Solved: Re: Comparing ‘sets’ in two data sets using SAS

haydn89 · Posted 09-01-2017 08:17 PM

I want to compare sets (that is the mathematical notion of a set and not the SAS statement) in two different data sets to determine which identifiers are not unique.

For example, consider the two data sets below: data ‘common’ and data ‘address’. Data common groups identifiers that have some arbitrary variables in common (for example, they might have exactly the same income with a very high level of precision). Data ‘common’ looks like the table below, and you would interpret that id ‘A’ and id ‘B’ share the same variable (e.g. income) in common.

Data ‘common’

Obs	id1	id2	id3
1	A	B
2	C	D
3	E	F	G

In the second data set (data ‘address’) I have address information. I can use this data set to determine which identifiers share the same address. For example, in the table below, id ‘B’ and id ‘A’ have the same address ‘Fake 1’.

Data ‘address’

Address	id1	id2	id3
Fake 1	B	A
Fake 2	C	D	E
Fake 3	Y	K	Z

In this specific example, id ‘A’ and ‘B’ are actually the same person. One of the observations needs to be dropped because they are not unique. How would you use SAS to address this problem?

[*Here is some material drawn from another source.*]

{"formula": "D023 zirconium trialuminide", "sg": "I4/mmm", "case": "Zr 3d5/2 level", "xc": "HSE06", "binding energy below the Fermi energy [eV]": 177.75}
{"formula": "gamma-tellurium(IV) oxide", "case": "holes in the valence band", "xc": "r2SCAN + SOC", "Seebeck coefficient at 900 K and a carrier concentration of 1e+18 cm⁻³ [μV/K]": 803, "Seebeck coefficient at 900 K and a carrier concentration of 1e+19 cm⁻³ [μV/K]": 604, "Seebeck coefficient at 900 K and a carrier concentration of 1e+20 cm⁻³ [μV/K]": 406, "Seebeck coefficient at 900 K and a carrier concentration of 1e+21 cm⁻³ [μV/K]": 208}
{"formula": "CsCoCl3", "sg": "P63/mmc", "case": "at 300 K", "xc": "r2SCAN+U+rVV10", "wavenumber below which modes carry 50% of the heat in a polycrystal with 100 nm grains [cm⁻¹]": 61, "wavenumber below which modes carry 90% of the heat in a polycrystal with 100 nm grains [cm⁻¹]": 168}
{"formula": "HfTi7N8", "sg": "Fm-3m", "xc": "r²SCAN", "maximum phonon energy [meV]": 82}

One of the challenges I face includes the order of the set. For example, even though id ‘A’ and id ‘B’ are in the same row of data, they are clearly arranged differently in data ‘common’ and data ‘address’. In addition, id ‘C’ and id ‘D’ (which actually represents the same person) have an additional person (id ‘E’) at the address ‘Fake 2’.

Any help would be greatly appreciated!

I'm using SAS 9.4 enterprise guide.

PGStats · Posted 09-01-2017 11:15 PM

Is this enough for your purpose?

data c;
infile datalines missover;
input Obs	(id1	id2	id3) (:$1.);
datalines;
1	A	B	 
2	C	D	 
3	E	F	G
;

data a;
infile datalines missover;
input Address &$ (id1	id2	id3) (:$1.);
datalines;
Fake 1	B	A	 
Fake 2	C	D	E
Fake 3	Y	K	Z
;

data samec;
set c;
array id id:;
length same $8;
do i = 1 to dim(id) - 1;
    do j = i + 1 to dim(id);
        fromId = id{i};
        toId = id{j}; 
        if cmiss(fromId, toId) = 0 then do;
            call sortc(fromId, toId);
            same = catx("-", fromId, toId);
            output;
            end;
        end;
    end;
keep obs same;
run;

data samea;
set a;
array id id:;
length same $8;
do i = 1 to dim(id) - 1;
    do j = i + 1 to dim(id);
        fromId = id{i};
        toId = id{j}; 
        if cmiss(fromId, toId) = 0 then do;
            call sortc(fromId, toId);
            same = catx("-", fromId, toId);
            output;
            end;
        end;
    end;
keep Address same;
run;

proc sql;
create table same as
select same from samec
intersect
select same from samea;
quit;

PG

View solution in original post

PGStats · Posted 09-01-2017 11:15 PM

Is this enough for your purpose?

data c;
infile datalines missover;
input Obs	(id1	id2	id3) (:$1.);
datalines;
1	A	B	 
2	C	D	 
3	E	F	G
;

data a;
infile datalines missover;
input Address &$ (id1	id2	id3) (:$1.);
datalines;
Fake 1	B	A	 
Fake 2	C	D	E
Fake 3	Y	K	Z
;

data samec;
set c;
array id id:;
length same $8;
do i = 1 to dim(id) - 1;
    do j = i + 1 to dim(id);
        fromId = id{i};
        toId = id{j}; 
        if cmiss(fromId, toId) = 0 then do;
            call sortc(fromId, toId);
            same = catx("-", fromId, toId);
            output;
            end;
        end;
    end;
keep obs same;
run;

data samea;
set a;
array id id:;
length same $8;
do i = 1 to dim(id) - 1;
    do j = i + 1 to dim(id);
        fromId = id{i};
        toId = id{j}; 
        if cmiss(fromId, toId) = 0 then do;
            call sortc(fromId, toId);
            same = catx("-", fromId, toId);
            output;
            end;
        end;
    end;
keep Address same;
run;

proc sql;
create table same as
select same from samec
intersect
select same from samea;
quit;

PG

haydn89 · Posted 09-02-2017 08:01 PM

Thanks PGStats!

What a great little program. I have never used the ‘cmiss’ function before or the ‘sortc’ call routine. I also love the loop to find all unique pairs of identifiers. I certainly got more than I bargained for!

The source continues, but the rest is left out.